Next time it's jail, says judge
Friday, 1st March, 2013
A man who was convicted of throwing a milk carton at on oncoming bus, shattering its windscreen, and of being involved in a vicious assault has been told he will go "straight to jail" if he errs a third time.
District Court Judge Jennifer English issued the warning to 21-year-old Aiden Jacob Nicholas yesterday after suspending the sentences he received for the two separate offences in the Local Court last year.
In August, Mr Nicholas was fined and sentenced to 12 months' jail, with a non parole period of six months, for intentionally throwing a milk carton at a tour bus on the Menindee Road on August 4, 2011.
Mr Nicholas, who was in a car travelling in the opposite direction with three other people, admitted throwing the carton but denied he was aiming for the bus.
He claimed he was cleaning rubbish out of the car at the time and didn't see the bus because he had his head down.
The bus driver, who received cuts to his face from the shattered windscreen, and at least one passenger told police they saw an arm extend out of
the car's front passenger side window moments before the carton struck the windscreen.
Mr Nicholas, who was sentenced under legislation introduced following a spate of incidents involving the throwing rocks and other objects onto
highways, lodged an allgrounds appeal against his conviction.
Yesterday, Judge English told the court she was satisfied that he had indeed aimed for the bus but that it was a "spontaneous type" of offence done
without any thought of the consequences.
She wholly suspended the sentence and placed Mr Nicholas on a 12-month good behaviour bond.
Mr Nicholas also appealed against the severity of a sentence imposed on him by the Local Court for his part in a violent assault on a man in Oxide Street in February 2011.
Along with an accomplice Mr Nicholas punched and kicked the victim and struck him with a tyre lever.
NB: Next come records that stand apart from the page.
First-principles data

compound  symmetry  case  functional  remark  result
pristine Al(111)  -  N atom (bonded to 2 C, and to Al of the surface) of intact adsorbed pyridine, at a coverage of 0.91/nm²  r2SCAN ΔSCF on r2SCAN+rVV10 geometries  not checked against measurements  core-level N 1s binding-energy shift (relative to N bonded to 2 C in gaseous pyridine, after adding the adsorbate-free surface's work function) -1.11 eV; initial-state part of the N 1s shift (relative to N bonded to 2 C in gaseous pyridine, after adding the adsorbate-free surface's work function) 2.58 eV; final-state (screening) part of the N 1s shift (relative to N bonded to 2 C in gaseous pyridine, after adding the adsorbate-free surface's work function) -3.69 eV
HN(CH3)2 adsorbed on Si-terminated IrSi(011) (axes b < a < c)  -  -  optB88-vdW//rev-vdW-DF2  the same calculation in rev-vdW-DF2 missed its lab check on binding energies  Gibbs adsorption energy within the harmonic approximation at 200 °C and 10 Pa -0.37 eV; Gibbs adsorption energy within the harmonic approximation at 300 °C and 10 Pa -0.12 eV; Gibbs adsorption energy within the harmonic approximation at 400 °C and 10 Pa 0.14 eV
SiO$_{2}$(101) (α-cristobalite, single SiOH: 4.9 nm⁻²)  -  C atom (in C2H2; bonded to H and C, and to Si of the surface) of reacted C2H2 (turned into C2H3O (with OH from the slab, on Si)), at a coverage of 0.61/nm²  PBEsol ΔSCF on r2SCAN+rVV10 geometries  not checked against measurements; other products may be lower  C 1s core-electron binding energy shift (ΔCEBE) from the C with bonded neighbours H and C in C$_{2}$H$_{2}$ vapour -1.82 eV
an isolated pair of neutral Cl and Ru atoms  -  lowest electronic state found, spin-unrestricted  scalar-relativistic r2SCAN  -  ⟨S²⟩(R = 1.2 Å) 3.76; ⟨S²⟩(R = 1.3 Å) 3.76; ⟨S²⟩(R = 1.4 Å) 3.76; ⟨S²⟩(R = 1.5 Å) 3.77; ⟨S²⟩(R = 1.6 Å) 3.77; ⟨S²⟩(R = 1.8 Å) 3.77
AlN  -  Mg on the Al site, charge 0, spin 1/2, about C3v symmetry, nucleus: Al with 4 N at 1.87 to 1.91 Å, 1.91 Å from the atom with the most spin, mean of 3 alike  r2SCAN on HSE06 geometries  the isotropic part lacks core polarization  isotropic component of the aluminum-27 hyperfine interaction -22.5 MHz; ²⁷Al dipolar hyperfine coupling b (A$_{∥}$ = a$_{iso}$ + 2b) 0.70 MHz
anatase TiO$_{2}$(001) hydroxylated to 4.7 terminal OH groups/nm²  -  C atom (in C5H16NSi, which has no bond to the surface; bonded to 3 H and Si; C-Si 1.86 Å) of reacted SiMe3(NMe2) (turned into C5H16NSi (with H from the slab, with no bond to the surface)), at a coverage of 0.78/nm²  r2SCAN on r2SCAN+rVV10 geometries  the real surface's full reconstruction is left out; other products may be lower  Q$_{Bader}$ of C (ground state) -0.73 e; Bader charge on C in the core-hole state, including the charge of the hole -1.40 e; extra electrons in the adsorbate's Bader volumes with the core hole relative to the ground state (overestimate of charge transfer) 0.06
2H-stacked MoSe$_{2}$ (P63/mmc) in which arsenic substitutes for 1.56% of the selenium atoms (impurity density 5.0×10²⁰ cm⁻³)  -  layered bulk, neutral dopants in a periodic supercell, undoped r2SCAN+rVV10 lattice parameters, without SOC  r2SCAN on r2SCAN+rVV10 geometries  the same calculation in HSE06 missed its lab check  optical m* (undoped host, RBA, same hole density p) 0.997 mₑ; unscreened plasma energy E$_{p}$ for an equal density of holes in the frozen band structure of the undoped crystal 0.835 eV
Al(CH$_{3}$)$_{3}$ on Mo(111)  -  -  detailed balance with unit sticking on rev-vdW-DF2  this method missed its lab check on binding energies; some starts fell apart, so it may be short-lived  log10 k$_{des}$ (s⁻¹) at 200 °C -13.4; log10 k$_{des}$ (s⁻¹) at 300 °C -7.7; log10 k$_{des}$ (s⁻¹) at 400 °C -3.8
reaction 3 IrCl(CO)3(g) + 13/2 SiH4(g) → Ir3Si5(s) + 3/2 SiCl2(g) + 9 CO(g) + 13 H2(g)  -  -  CCSD(T) with measured sublimation enthalpies and rev-vdW-DF2's formation energy of the solid  -  ΔH(298 K) of reaction -2.44 eV
elementary step CHCHCHC(ad) → CHCHC(ad) + CH(ad) on TiSi(210) terminated by Si atoms (axis order b < c < a)  -  -  harmonic transition-state theory on RPBE//rev-vdW-DF2  -  log10 k$_{f}$(200 °C) in s⁻¹ -4.4; log10 k$_{f}$(300 °C) in s⁻¹ -1.3; log10 k$_{f}$(400 °C) in s⁻¹ 0.9; log10 of the reverse rate constant in s⁻¹ at 300 °C, per site at unit coverages 2.8
hexagonal GaN  #186  hexagonal wurtzite, (0001)[1$\bar{1}$00] shear superimposed on a constant hydrostatic tensile preload of 2 GPa, other stresses relaxed, stress and strain zeroed after preloading  r2SCAN  -  normal strain ε$_{n}$ across the shear plane at γ = 1.4% 0.0 %; normal strain ε$_{n}$ across the shear plane at γ = 3.5% 0.0 %; normal strain ε$_{n}$ across the shear plane at γ = 7% 0.1 %; normal strain ε$_{n}$ across the shear plane at γ = 10.5% 0.2 %; normal strain ε$_{n}$ across the shear plane at γ = 14% 0.3 %; normal strain ε$_{n}$ across the shear plane at γ = 17.5% 0.5 %
bare NiAl(110)  -  O atom (bonded to H and O) of intact adsorbed H2O2, coverage 1.08 per nm²  PBEsol ΔSCF on r2SCAN+rVV10 geometries  its lab check passed, but had no case like this; at best metastable, as a reacted form is lower  O 1s BE (vs. E$_{F}$, one-point calibration to experiment) 531.59 eV
isolated slab with 6 metal-atom layers built from bulk P21/c ZrO$_{2}$ in the ($\bar{1}$11) orientation  -  clean surfaces, 2 La substituting for Zr and 1 O vacancy per 44 Å² cell, dopants in the subsurface (second) cation layer  r2SCAN+rVV10  not checked against measurements  reaction energy for La doping that consumes hexagonal La$_{2}$O$_{3}$ and yields monoclinic ZrO$_{2}$ 0.639 eV per La; doping-induced shift of the dopant-side vacuum level relative to the far-side vacuum level -0.73 eV
HfMoSi  Pnma  r2SCAN structure, axes b < a < c  LAK + Boltzmann transport with a constant relaxation time  the same calculation in r2SCAN missed its lab check on Hall coefficients for a constant mean free path; a component's sign depends on the scattering that is assumed  low-field ordinary Hall constant at 295 K for a field applied along the a direction (positive if hole-like) -1.10 ×10⁻¹⁰ m³/C; ordinary Hall coefficient R$_{0}$ at 295 K in a weak field parallel to b (negative for electron-like carriers) -7.83 ×10⁻¹⁰ m³/C; weak-field ordinary Hall constant at 295 K for a c-axis field (positive if hole-like) 4.07 ×10⁻¹⁰ m³/C; orientationally averaged weak-field ordinary Hall coefficient at 295 K -1.62 ×10⁻¹⁰ m³/C
SiClF$_{3}$(ads) → SiF$_{3}$(ads) + Cl(ads) on Si-terminated Mo$_{3}$Si(110)  -  -  rev-vdW-DF2  this method missed its lab check  energy barrier for the surface reaction from the adsorbed initial state 0.33 eV; apparent activation energy relative to the gas-phase reactant 0.06 eV
vacuum-separated Hf$_{0.5}$Zr$_{0.5}$O$_{2}$ (112) slab containing 8 cation planes and constructed from the tetragonal structure (space group P42/nmc)  -  cations ordered in alternating Hf and Zr planes, 3 HF added to each face of the 37 Å² surface cell, Miller indices for a 3.6 × 3.6 × 5.2 Å cell  LDA on r2SCAN+rVV10 geometries  not checked against measurements  parent bulk phase energy with the monoclinic (P21/c) bulk set to zero 84.7 meV per cation
diffusion of the Mo self-interstitial along the (112)[1-10] symmetric tilt grain boundary in C11b MoSi2  -  -  PBEsol  not checked against measurements  E$_{seg}$ relative to the same defect in bulk MoSi$_{2}$ (negative = bound) -6.21 eV
ferroelectric orthorhombic HfO$_{2}$  -  Lu on the Hf site, spin-polarized, total moment 2 μB at charge state +1 and 1 μB at charge state 0  HSE06  the same atoms are lower as another defect; from an extrapolated curve; such values missed their lab check  Franck–Condon relaxation energy in charge state +1 after a vertical transition from charge state 0 0.95 eV; dimensionless Huang–Rhys coupling constant S for the defect relaxing in charge state +1 from its charge 0 geometry 30
WSi2  I4/mmm  neutral W vacancy, rich limits set by the pure elements or spontaneous vacancies, ignoring other compounds  optB86b-vdW on r2SCAN geometries  not checked against measurements; may not be converged with the cell's size  W-rich formation energy 2.93 eV; Si-rich formation energy 2.01 eV
bare Cu(111) surface  -  (cyclopentadienyl)tris(dimethylamido)hafnium adsorbed on a full inhibitor layer of benzotriazole (bound by benzotriazole → C6H4N3* + ½ H2; 4.7 per nm²), less one molecule per cell,, at a gas pressure of 10 Pa, in a 1.48 nm² simulation cell  transition-state theory on optB88-vdW//r2SCAN+rVV10  not checked against measurements; with estimated vibrations  log10(θ) at adsorption-desorption equilibrium for the intact molecule, 250 °C, reactions ignored -6.0
(Al, Ta) co-doped rutile TiO$_{2}$ with 1 Al and 1 Ta on Ti sites in 8 formula units  -  pseudomorphic (110) film on SnO$_{2}$, lowest-energy arrangement identified, monoclinic Cm, parent rutile axes, a ≤ b  r2SCAN+rVV10  not checked against measurements; functionals give different space groups; for one orientation of the dopants; from finite fields, so perhaps 2-3% low  optical relative permittivity parallel to a 5.53; electronic dielectric constant ε$_{∞}$ along b 5.53; optical dielectric constant along the c axis 5.97
step from cyclo[C(C(CH)(CH$_{2}$))CCHC(CH$_{3}$)CHCH]* and O* (initial state) to cyclo[C(C(CH)(CH$_{2}$))CCHC(CH$_{2}$)CHCH]* and OH* (final state) on the Ru(10$\bar{1}$5) facet  -  -  rev-vdW-DF2  not checked against measurements  energy of reaction with all species adsorbed separately -0.03 eV
CH$_{3}$CH$_{2}$OH···Si(OH)(OSiH$_{3}$)$_{3}$ reactant complex on the gas-phase pathway to H$_{2}$O + Si(OSiH$_{3}$)$_{3}$(OCH$_{2}$CH$_{3}$)  -  singlet; second reactant: a molecular model of a lone silanol; surface modeled: silica  ωB97X-D3(BJ)  -  d(H–O) for the bond broken by the reaction 0.97 Å; Mayer bond order of the reaction's scissile H–O bond 0.96; d(Si–O) for the bond broken by the reaction 1.62 Å; Mayer bond order of the reaction's scissile Si–O bond 1.34; H–O distance (bond formed in the reaction) 3.14 Å; MBO of the H–O bond that forms in the reaction 0.00
C  Fd-3m  Na on C's site, neutral, 3 unpaired electrons, 1e20 defects/cm³  r2SCAN + T-matrix and Boltzmann transport  this method missed its lab check; leaves out scattering by the defect's spin or reorientation; rough, as a distortion around the defect is nearly unstable  lattice thermal conductivity at 300 K with a boundary scattering length of 20 nm 62.4 W/(m K); lattice thermal conductivity at 300 K with a boundary scattering length of 100 nm 172 W/(m K); lattice thermal conductivity at 300 K with a boundary scattering length of 1000 nm 360 W/(m K)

He was sentenced to 15 months' jail with a non parole period of six months.
Mr Nicholas' lawyer, Wes Burton, told the court that since then his client had taken steps to address his behaviour, had not committed any other offences and had undergone intensive counselling.
He said a jail sentence would have a "crushing effect" on his client who had been given a "wake-up call".
Judge English said the attack was particularly violent, included the use of a weapon and had only stopped when a passer-by intervened.
But she said Mr Nicholas, who admitted to having a drug problem at the time, was more likely to benefit from more counselling than a custodial sentence.
She wholly suspended the sentence and placed Mr Nicholas on a good behaviour bond for 15 months, ordering him to accept the supervision and guidance of the parole service.
She also warned him that he now had her "hanging over him" for the next 15 months, and if he reoffended he would "go straight to jail" for at least six months.